Photo by Jim Blaylock
"We get a lot more out of Spring football at this time of year. We're not losing as many kids to other sports," Derrick said. "We sat down and figured it out - there would have been 33 kids playing other sports if we had held Spring practice in May."
As it turned out, Greenbrier was missing only five football players who are now on the school's basketball team. Evans had just six athletes (five basketball players and one wrestler) unable to attend Spring practice.
Like Derrick, Jackson prefers holding Spring practice in January.
"In May, we're so close to exam time and there can be a little bit of a burnout syndrome," Jackson said. "It's a little more exciting to have Spring practice this time of year. The college bowl games have just ended, and the Super Bowl's coming up."
The football programs at Evans and Greenbrier have generated some excitement in their own right.
Greenbrier had more than 100 players out for Spring practice, the most Derrick has ever had.

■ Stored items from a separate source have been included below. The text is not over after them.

[DD-PBE0] interstitial molecular O2 in amorphous In-Ga-Zn-O with In:Ga:Zn of 4:2:3 (remark: a learned potential made the glass; not checked against measurements, and a related check on crystals missed): standard deviation over sites beside voids of the effective correlation energy U = 0.19 eV
[LC-ωPBE-D3(BJ)/SMD//B3LYP-D4 with no outer waters] aqueous conversion of [Co(C2H7NO)(H2O)4]²⁺ (octahedral, quartet, ligand bound by 1 alcohol OH and 1 amine N, protonated at coordinated alcohol O) to [Co(C2H7NO)(H2O)3]²⁺ (trigonal bipyramidal, quartet, ligand bound by 1 alcohol OH and 1 amine N, protonated at coordinated alcohol O), balanced by liquid water; ligand, in any protonation state: ethanolamine (remark: not checked against measurements): standard Gibbs energy change at 25 °C = 15.4 kJ/mol
[PBEsol on rescaled r²SCAN geometries] NbAs in I41md, free-standing 1.77 nm thick (001) film, 12 atomic layers, unlike faces with the top one Nb-terminated, with 8.3 H atoms/nm² adsorbed in an ordered layer on the top face (remark: not checked against measurements): adsorption energy per H atom (against ½ H2, negative if bound, without zero-point energy) = -0.91 eV
[detailed balance with unit sticking on RPBE//rev-vdW-DF2] WO2Cl2 on tetragonal WSi2(112) with Si termination (remark: the same calculation in rev-vdW-DF2 missed its lab check on binding energies): log10 of the desorption rate constant in s⁻¹ (200 °C) = 3.5, log10 of the desorption rate constant in s⁻¹ (300 °C) = 6.0, log10 of the desorption rate constant in s⁻¹ (400 °C) = 7.7
[hybrid DFT (HSE06)] diamond cubic silicon in Fd-3m, No. 227, substitutional Rh dopant (Rh_Si), charge 0, spin 1/2, about C3v symmetry, nucleus: Si with 4 Si at 2.35 to 2.36 Å, 6.06 Å from the atom with the most spin, mean of 3 alike (remark: sensitive to the k-mesh): net spin on the atom (in its Voronoi cell) = 0.039 electrons, net s spin on the atom (in its PAW sphere) = 0.004 electrons, net p spin on the atom (in its PAW sphere) = 0.014 electrons, net d spin on the atom (in its PAW sphere) = 0.001 electrons
[ωB97X-D3(BJ)] the gas-phase reaction MoO2Br2 + HOSiH2OSiH2OH → MoO(OSiH2OSiH2OH)(OH)Br2, second reactant: a molecular model of a pair of neighbouring silanols; surface modeled: silica: Hirshfeld charge on the Mo in the first reactant = 0.83 e, H-O distance (reacting bond in the second reactant) = 0.97 Å, H-O Mayer bond order (reacting bond in the second reactant) = 0.93
[r²SCAN+rVV10//PBE0-D3(BJ)] gas-phase reaction CF3CHCHC(CF3)O → CF2CCHC(CF3)O + HF (remark: the same calculation in ωB97M-V missed its lab check on main-group barriers): activation enthalpy at 298 K (one step) = 289.1 kJ/mol
[ωB97M-V//r²SCAN+rVV10] hydroxylated monoclinic ZrO2(-111), with 4.5 bridging OH per nm², reaction O-H* + Ru(EtCp)2 → O-Ru(EtCp)* + EtCpH (Ru(EtCp)2 = bis(ethylcyclopentadienyl)ruthenium) at a full inhibitor layer of butanethiol (bound by BuSH + OH* → C4H9S* + H2O; 3.0 per nm²), less one molecule per cell,, 1.33 nm² cell (remark: not checked against measurements; from a constrained structure, not a true saddle): transition-state energy (relative to the separated reactants) = 1.61 eV, activation barrier (from the adsorbed state) = 2.86 eV, shift of the transition-state energy by the inhibitor (inhibited less uninhibited surface, each at its best site) = 0.60 eV
[DFT (r2SCAN)] W in Im-3m, S trapped at a vacancy, vacancies in equilibrium, under 1 bar of S2, if no compound forms (remark: not checked against measurements): log10 of the solubility in S atoms per host atom (100 °C) = -31.7, log10 of the solubility in S atoms per host atom (400 °C) = -19.2, log10 of the solubility in S atoms per host atom (800 °C) = -13.3
[PBE0-D3(BJ)//ωB97X-D3(BJ)] reaction Sb(CF3)Cl2(g) → Sb(CF3)Cl(g) + Cl(g) (remark: not checked against measurements): bond dissociation energy at 0 K = 3.34 eV
[r²SCAN+rVV10] amorphous SiO2 surface with 4.1 OH groups per nm², band of the wag of SiH2 bonded to I and O (one mode per cell) at the reacting site after the step O-H* + SiH2I2 → O-SiH2I* + HI, in-plane cell area of 1.5 nm² (remark: not checked against measurements; one small patch, and a learned potential made the glass; the product may have lower forms): infrared intensity (per cell, field normal to the surface) = 1.3 km/mol
[rev-vdW-DF2] hydroxylated m-HfO2(-111) with 2.3 terminal and 2.3 bridging OH groups per nm², band of the O-H stretch of hydrogen-bonded OH bonded to two Hf (the lower in wavenumber of 2 such; one mode per cell) at the reacting site after the step O-H* + HfI4 → O-HfI3* + HI, in-plane cell area of 1.3 nm² (remark: not checked against measurements; the product may have lower forms): infrared intensity (per cell, field normal to the surface) = 29 km/mol
[HSE06 on r²SCAN geometries (VASP)] gallium arsenide in F-43m, No. 216, N substituting for As at the (111) coherent twin boundary, rotational twin, defect charge q = 0 (remark: not checked against measurements): segregation energy (on the site nearest the fault plane, negative if bound) = 0.005 eV, segregation energy (on the lowest site near the fault, negative if bound) = 0.004 eV
[r²SCAN+rVV10] Si-doped antipolar orthorhombic Pbca ZrO2 with 6.25% of the cation sites occupied by Si, zero stress, one Zr30Si2O64 special quasirandom structure (SQS) (remark: not checked against measurements): theoretical band gap (counting any defect levels) = 3.98 eV
[PBE0-D3(BJ) on r²SCAN+rVV10 geometries] amorphous SiOC (9 at.% C, no H, modeled as Si42C10O64), reaction Si-O + H2O → Si-OH + H-O of one molecule with one Si-O bond, minimum over the sampled bonds of this type (remark: the same calculation in r2SCAN+rVV10 missed its lab check on reaction energies; the glass is a bond-switching model): reaction energy (from the free gas and the empty glass, negative if favourable) = -1.70 eV
[DFT (r2SCAN)] the L12 Al3Sc(111) / 8.1 Cl atoms per nm² / L12 Al3Sc(111) junction, listed from the bottom up, close-packed rows parallel, the two leads twinned (remark: an idealized interface; a lower structure may exist): shortest Cl-Al distance = 2.34 Å, shortest Cl-Sc distance = 2.45 Å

He attributes the increase to the Pack's strong 2003 season, when the squad qualified for the Class AAAA state playoffs.
Evans, meanwhile, won three region games last season, and the Knights are positioned for an even better showing in 2004, because the team will drop down to Class AAAA and out of brutal Region 7-AAAAA.
"The difference is there's not going to be as much speed, week-in and week-out, as there was in the old region," Jackson said. "We're going into a new region, but there are some tough teams. We'll probably still be an underdog."
Building a foundation for success next fall was the objective of this month's workouts at Evans and Greenbrier.
"Basically our philosophy is to just teach offense and defense. There's very little hitting," Derrick said. "We get the basics down, work on technique and just let the eighth-graders get acclimated to high-school football."
Jackson passed out equipment to 60 players, but the rising freshmen from Columbia and Evans middle schools did not participate in Spring practice.
"I met with the eighth-graders, and expect about 40 of them to come to a mini-camp in May," Jackson said. "The coaches like to get to know the younger players on a one-to-one basis, and we also like the veterans to meet these kids in a leadership role instead of in competition."
Although the Knights were itching to hit, contact was not the focus of the spring practice.
"We want to get in about 90 percent of our offense, and work on the little changes we've made," Jackson said. "We were just doing a dry run of how we'll practice next fall."
The upcoming season will mark the first time Greenbrier, Evans and Lakeside have all competed in the same region.
"There are some good football teams in this region," Derrick said. "We'll have to keep working as hard as ever and hope something good happens."
Greenbrier opens the 2004 season Aug. 27 against Morgan County. The Pack also plays nonregion games against Westside and Lincoln County, then tangles with Evans in a Region 2-AAAA contest on Sept. 17.
The Knights open their slate Aug. 20 at Harlem. Evans follows with nonregion games with Jefferson County and Laney.